Collective resonance is more likely to occur when people are asked to introduce themselves by way of story, sharing something more personal and revealing about themselves. Once the group senses itself as a collective, rather than as individuals who happen to be present in the same room, the “task” of the group can be accomplished with a sense of greater ease and enjoyment.

For example, in the first year of the Trinity Wall Street Dialogues, each person was asked to talk for five minutes about their values. What was surprising was the reflective quality. Rather than answer the question as one might in a job interview, participants told stories of their lives, how those values were acquired or formed. By the time each person had spoken, a sense of intimacy and informality was present in the room, and strangers or acquaintances had found deep connections. That allowed them to better understand the perspectives each person brought to the topics of their dialogues, and to speak less from the intellect and more as whole people. (Story will be available soon).

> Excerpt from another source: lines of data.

{"compound": "SiGe (F-43m) with C on 0.926% of the Ge sites (2.2×10²⁰ cm⁻³)", "system": "ordered alloy, periodic array of neutral dopants, at the undoped r2SCAN lattice, no spin-orbit coupling", "method": "LAK on r2SCAN geometries", "remark": "not checked against measurements", "valence-band shift ΔEv relative to the undoped crystal, aligned at the host cores [eV]": -0.004, "retained spectral weight at the valence band maximum (VBM) [%]": 98, "C share of the VB edge [%]": 0.3, "energy shift of the bottom of the conduction band on doping, with the cores of the host atoms lined up [eV]": -0.008, "CBM spectral weight [%]": 98, "C-projected weight of the conduction-band edge [%]": 0.4}
{"compound": "W(110) surface, no adsorbates or surface termination groups", "system": "reaction WF6 → WF5* + F* (dissociative adsorption), 1.13 nm² cell", "method": "r2SCAN+rVV10", "R(W-F) in the transition-state geometry, bond broken [angstrom]": 2.10, "lower bound on the magnitude of the imaginary frequency at the transition state [cm^-1]": 17}
{"compound": "tetragonal HfO₂:Gd,Nb (P42/nmc, 3.12% Gd and 3.12% Nb relative to all cations)", "system": "stress-free, one quasi-random Hf30GdNbO64 cell", "method": "PBEsol", "remark": "the same calculation in r2SCAN+rVV10 missed its lab check", "average clamped static dielectric constant": 77.8, "ε_min^S (static, smallest principal value)": 19.0, "median principal value of the static relative permittivity tensor, constant strain": 98.8, "highest principal static relative permittivity at constant strain": 115.7}
{"compound": "gas-phase dissociative electron attachment e⁻ + Ge(CH2Ph)Cl3 → GeCl3 + CH2Ph⁻", "method": "B2GP-PLYP-D3(BJ)//ωB97X-D3(BJ)", "remark": "not checked against measurements", "thermochemical threshold Eth(0 K) [eV]": 2.08}
{"compound": "bare (111) face of copper", "system": "reaction Ru(EtCp)2 → Ru(EtCp)* + EtCp* (Ru(EtCp)2 = bis(ethylcyclopentadienyl)ruthenium) at a full inhibitor layer of butylphosphonic acid (bound by BuPO3H2 → PC4H10O3* + ½ H2; 5.4 per nm²), less one molecule per cell,, 1.48 nm² cell, gas at 10 Pa", "method": "transition-state theory on optB88-vdW//r2SCAN+rVV10", "remark": "not checked against measurements; a surface atom is drawn up, over an unknown barrier; from a constrained structure, not a true saddle; the final products' energy is unknown; the inhibitors move aside, over an unknown barrier; the reference layer relaxed to a lower form; with estimated vibrations", "log10 of the net rate per site in s⁻¹ at 150 °C, ignoring competing reactions": -34.0, "log10 of the net rate per site in s⁻¹ at 250 °C, ignoring competing reactions": -27.6, "log10 of the net rate per site in s⁻¹ at 350 °C, ignoring competing reactions": -23.2}
{"compound": "interstitial boron at the (211) twin boundary in C11b WSi₂", "system": "one solute atom per 0.85 nm²", "method": "r2SCAN", "remark": "not checked against measurements", "minimum segregation energy over all sites, referenced to an interstitial site in bulk WSi₂ (negative = attractive) [eV]": -2.11}
{"compound": "monoclinic HfO₂(1̄11) hydroxylated to 2.3 bridged and 2.3 terminal OH groups/nm²", "system": "F atom (in F5W; bonded to W, and to Hf of the surface; F-W 2.10 Å, F-surface Hf 2.13 Å; one of 2 alike) of the adsorbed product of the step O-H* + WF6 → O-WF5* + HF, coverage 0.76 per nm²", "method": "r2SCAN+rVV10", "remark": "the product may have lower forms", "Δz above the uppermost heavy atom of the adsorbate-free surface [angstrom]": 0.3}
{"compound": "wurtzite GaN with Mg on 8.33% of the cation sites and O on 8.33% of the anion sites", "system": "stress-free, one quasi-random Ga44Mg4N44O4 cell", "method": "LDA", "remark": "not checked against measurements", "electromechanical coupling coefficient k_t² [%]": 2.3}
{"compound": "alpha-quartz silicon(IV) oxide", "space_group": "P3₂21", "system": "complex of a F dopant on an O site and a Zr dopant on a Si site, charge -1", "method": "r2SCAN", "Bader effective charge of an individual Si atom at a distance of 2.3 Å from the defect center [e]": 1.96, "mean Bader charge on 2 O atoms at 2.4 Å from the defect centre [e]": -1.46, "Bader effective charge of an individual O atom at a distance of 2.9 Å from the defect center [e]": -1.49, "Bader effective charge of an individual O atom at a distance of 3.1 Å from the defect center [e]": -1.63, "Bader effective charge of an individual O atom at a distance of 3.2 Å from the defect center [e]": -1.61, "Bader effective charge of an individual O atom at a distance of 3.3 Å from the defect center [e]": -1.62}
{"compound": "reaction MoOCl4(g) + 2 H2(g) → Mo(s) + 1/2 O2(g) + 4 HCl(g)", "method": "optB88-vdW//rev-vdW-DF2", "remark": "this method missed its lab check, putting depositions too far uphill", "E_elec(products) − E_elec(reactants) [eV]": 3.54, "Gibbs reaction energy at 200 °C, all gases at 1 bar each [eV]": 2.46, "Gibbs reaction energy at 300 °C, all gases at 1 bar each [eV]": 2.23, "Gibbs reaction energy at 400 °C, all gases at 1 bar each [eV]": 2.01}
{"compound": "rock-salt magnesium monoxide", "system": "S dopant on an O site, in its lowest form at each charge", "method": "HSE06", "remark": "the supercell may bias an open shell's anisotropy; a charge isn't stable at this strain; not checked against measurements", "(+2/+1) transition level above the valence band maximum under +2% biaxial (001) in-plane strain, for the lowest-energy orientation [eV]": 0.612}
{"compound": "gaseous IO", "system": "name: iodine monoxide", "method": "binary-encounter-Bethe (BEB) theory on Hartree-Fock orbitals with an ωB97M-V threshold", "remark": "not checked against measurements", "total electron-impact ionization cross section at 10 eV [Å²]": 0.00969, "total electron-impact ionization cross section at 12 eV [Å²]": 0.413, "total electron-impact ionization cross section at 15 eV [Å²]": 1.28, "total electron-impact ionization cross section at 20 eV [Å²]": 2.63, "total electron-impact ionization cross section at 30 eV [Å²]": 4.41, "total electron-impact ionization cross section at 50 eV [Å²]": 5.72}
{"compound": "the gas-phase dissociative ionization e⁻ + RhCp(C4H6) → RhCp⁺ + 1,3-C4H6 + 2 e⁻", "system": "ligand: butadiene", "method": "r2SCAN-D4//ωB97X-D3(BJ)", "remark": "not checked against measurements", "thermochemical threshold Eth(0 K) [eV]": 10.01}
{"compound": "Si (elemental silicon)", "space_group": "Fd3̄m", "system": "In dopant on the Si lattice site at the Shockley partial with 90° between its line and Burgers vector, Burgers vector 1/6⟨112⟩, line along ⟨110⟩, glide plane (111), core structure: glide set, with the double-period reconstruction, one defect per 15.4 Å of line", "method": "dielectric-dependent r2SCAN hybrid on r2SCAN geometries", "remark": "the same calculation in r2SCAN missed its lab check", "Eb to the dislocation (q = -1, Eb > 0 attractive) [eV]": 0.76}
{"compound": "an isolated pair of neutral Al and I atoms", "system": "lowest electronic state found, spin-unrestricted", "method": "scalar-relativistic r2SCAN", "⟨S²⟩(R = 1.2 Å)": 0.00, "⟨S²⟩(R = 1.3 Å)": 0.00, "⟨S²⟩(R = 1.4 Å)": 0.00, "⟨S²⟩(R = 1.5 Å)": 0.00, "⟨S²⟩(R = 1.6 Å)": 0.00, "⟨S²⟩(R = 1.8 Å)": 0.00}
{"compound": "amorphous In-Ga-Zn-O (In:Ga:Zn = 1:2:1)", "system": "Ga atom (bonded to 5 O; 3.15 Å from the defect) at an O vacancy holding one H (charge -1; as H on metal; the missing O was bonded to 3 Ga; nearest metals Ga at 1.4 Å, Zn at 2.0 Å, Ga at 2.3 Å, Zn at 3.0 Å and Ga at 3.2 Å)", "method": "HSE06 on r2SCAN geometries", "remark": "such values missed their lab check; a learned potential made the glass; metals trap two of the electrons, and in HSE06 such forms are almost never as stable as charge +1", "⁷¹Ga quadrupole coupling C_Q (eQV_zz/h) [MHz]": 27.6}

In one of the interviews for the Group Magic dissertation, the interviewee was the human resources director for an organization created by the merger of two social service agencies. At a post-merger retreat held to create a joint vision, people came filled with tension because of the merger and the incipient clash of cultures. The first exercise was to have each person pick a small scroll out of a bowl, read the philosophical saying on it aloud, then introduce themselves, referring to the saying on the scroll if they felt some connection with it. By the time everyone had completed the exercise, the HR director felt that as if there wasn’t any difference between the two agencies. There was already a unified spirit. That feeling facilitated the development of a joint vision. (Story will be available soon)

Whether your group is meeting for the first time, or has been meeting or working together for a while, experiment with setting aside time at the beginning of the next meeting for each person to introduce themselves with a story. Pose a question that can be answered in 3-5 minutes, but that requires a degree of reflection or self-revelation. In a business setting, the sharing can be personal but still business-related. Perhaps a group that has worked together for a while has never shared the stories of how each of them came to their profession. Perhaps each person could share a high point in their work life, or a time when they had a big breakthrough or insight. Encourage people to tell their stories in a way that makes the stories come alive for the listeners. Where did the story take place? Who else was present? What did the storyteller feel like when that was happening?